In a nearby room, Mr Cowen was saying no proposals had yet been laid before the Irish government. "No proposal was put to us in relation to these matters today," said Mr Cowen.
The issue of corporation tax and other measures relating to competitiveness will now be broached with countries by two key EU leaders, Herman Van Rompuy, president of the EU Council and Jose Manuel Barroso, president of the EU Commission.
Asked would he be dealing with these negotiations, Mr Cowen said: "The Government of Ireland is led by me until a new government is formed." However. Mr Cowen insisted the 12.5pc rate was a matter for Ireland itself and remained a cornerstone of the country's industrial policy.
Ireland was assured that the EU would keep its hands off corporation tax as part of a deal to secure a Yes vote on the Lisbon Treaty.

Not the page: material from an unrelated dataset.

"Rh", "r²SCAN+rVV10": 1.88, "HSE06+rVV10": 1.65, "rev-vdW-DF2": 2.33, "RPBE": 1.54}, {"member": "Pd", "r²SCAN+rVV10": 1.8, "HSE06+rVV10": 1.44, "rev-vdW-DF2": 1.55, "RPBE": 0.9}, {"member": "Ag", "r²SCAN+rVV10": 0.36, "HSE06+rVV10": 0.23, "rev-vdW-DF2": 0.28, "RPBE": -0.15}, {"member": "Cd", "r²SCAN+rVV10": 0.18, "HSE06+rVV10": 0.18, "rev-vdW-DF2": 0.14, "RPBE": -0.11}, {"member": "In", "r²SCAN+rVV10": 1.52, "HSE06+rVV10": 1.59, "rev-vdW-DF2": 1.49, "RPBE": 0.94}, {"member": "Sn", "r²SCAN+rVV10": 0.88, "HSE06+rVV10": 0.91, "rev-vdW-DF2": 0.97, "RPBE": 0.42}, {"member": "Sb", "r²SCAN+rVV10": 0.18, "HSE06+rVV10": 0.2, "rev-vdW-DF2": 0.19, "RPBE": -0.09}, {"member": "Cs", "r²SCAN+rVV10": 2.22, "HSE06+rVV10": 2.17, "rev-vdW-DF2": 2.01, "RPBE": 1.59}, {"member": "Hf", "r²SCAN+rVV10": 2.77, "HSE06+rVV10": 2.82, "rev-vdW-DF2": 2.59, "RPBE": 1.89}, {"member": "W", "r²SCAN+rVV10": 1.17, "HSE06+rVV10": 1.19, "rev-vdW-DF2": 1.4, "RPBE": 0.62}, {"member": "Re", "note": "In both cases of Re that VASP repeated in r²SCAN+rVV10, it gave a weaker binding, by 0.13 and 0.17 eV (29 and 13%), though the barriers agreed. That points to the free atom's energy, and which code is nearer the truth isn't known.", "r²SCAN+rVV10": 0.7, "HSE06+rVV10": 0.53, "rev-vdW-DF2": 0.38, "RPBE": -0.11}, {"member": "Ir", "r²SCAN+rVV10": 1.74, "HSE06+rVV10": 1.65, "rev-vdW-DF2": 2.22, "RPBE": 1.38}, {"member": "Pt", "r²SCAN+rVV10": 2.22, "HSE06+rVV10": 2.01, "rev-vdW-DF2": 2.36, "RPBE": 1.68}, {"member": "Au", "r²SCAN+rVV10": 0.74, "HSE06+rVV10": 0.46, "rev-vdW-DF2": 0.72, "RPBE": 0.14}, {"member": "Pb", "r²SCAN+rVV10": 0.81, "HSE06+rVV10": 0.87, "rev-vdW-DF2": 0.89, "RPBE": 0.32}, {"member": "Bi", "r²SCAN+rVV10": 0.19, "HSE06+rVV10": 0.21, "rev-vdW-DF2": 0.2, "RPBE": -0.09}], "agreement": {"margin": 0.1, "all methods": {"on_each_member's_sign": {"agree": 32, "disagree": 4, "too_close_to_tell": 3}, "on_each_pair's_order": {"agree": 591, "disagree": 50, "too_close_to_tell": 100}}, "HSE06+rVV10 against r²SCAN+rVV10": {"on_each_member's_sign": {"agree": 38, "disagree": 0, "too_close_to_tell": 1}, "on_each_pair's_order": {"agree": 635, "disagree": 12, "too_close_to_tell": 94}, "mean_difference": -0.102, "mean_absolute_difference_as_percent_of_the_mean_size": 11.2, "mean_absolute_difference_in_changes_between_members_as_percent_of_their_mean_size": 23.2}, "rev-vdW-DF2 against r²SCAN+rVV10": {"on_each_member's_sign": {"agree": 38, "disagree": 1}, "on_each_pair's_order": {"agree": 626, "disagree": 29, "too_close_to_tell": 86}, "mean_difference": -0.00436, "mean_absolute_difference_as_percent_of_the_mean_size": 13.0, "mean_absolute_difference_in_changes_between_members_as_percent_of_their_mean_size": 28.9}, "RPBE against r²SCAN+rVV10": {"on_each_member's_sign": {"agree": 32, "disagree": 4, "too_close_to_tell": 3}, "on_each_pair's_order": {"agree": 641, "disagree": 17, "too_close_to_tell": 83}, "mean_difference": -0.556, "mean_absolute_difference_as_percent_of_the_mean_size": 38.5, "mean_absolute_difference_in_changes_between_members_as_percent_of_their_mean_size": 23.2}}}]}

But Mr Sarkozy has thrown tax harmonisation into the mix as part of a Franco-German drive to beef up economic integration across the 17-member eurozone.
The "pact for competitiveness" outlined by the French and German leaders during the summit also includes recommendations for caps on how much debt a country can run up and a hike in retirement ages.
Meanwhile, the IMF said it would discuss Ireland's €85bn bailout package after the election but, crucially the Washington-based organisation has given no commitment to change key economic targets in the programme.
EU sources yesterday also expressed serious doubts about whether the EU Commission would allow any dilution of the current targets.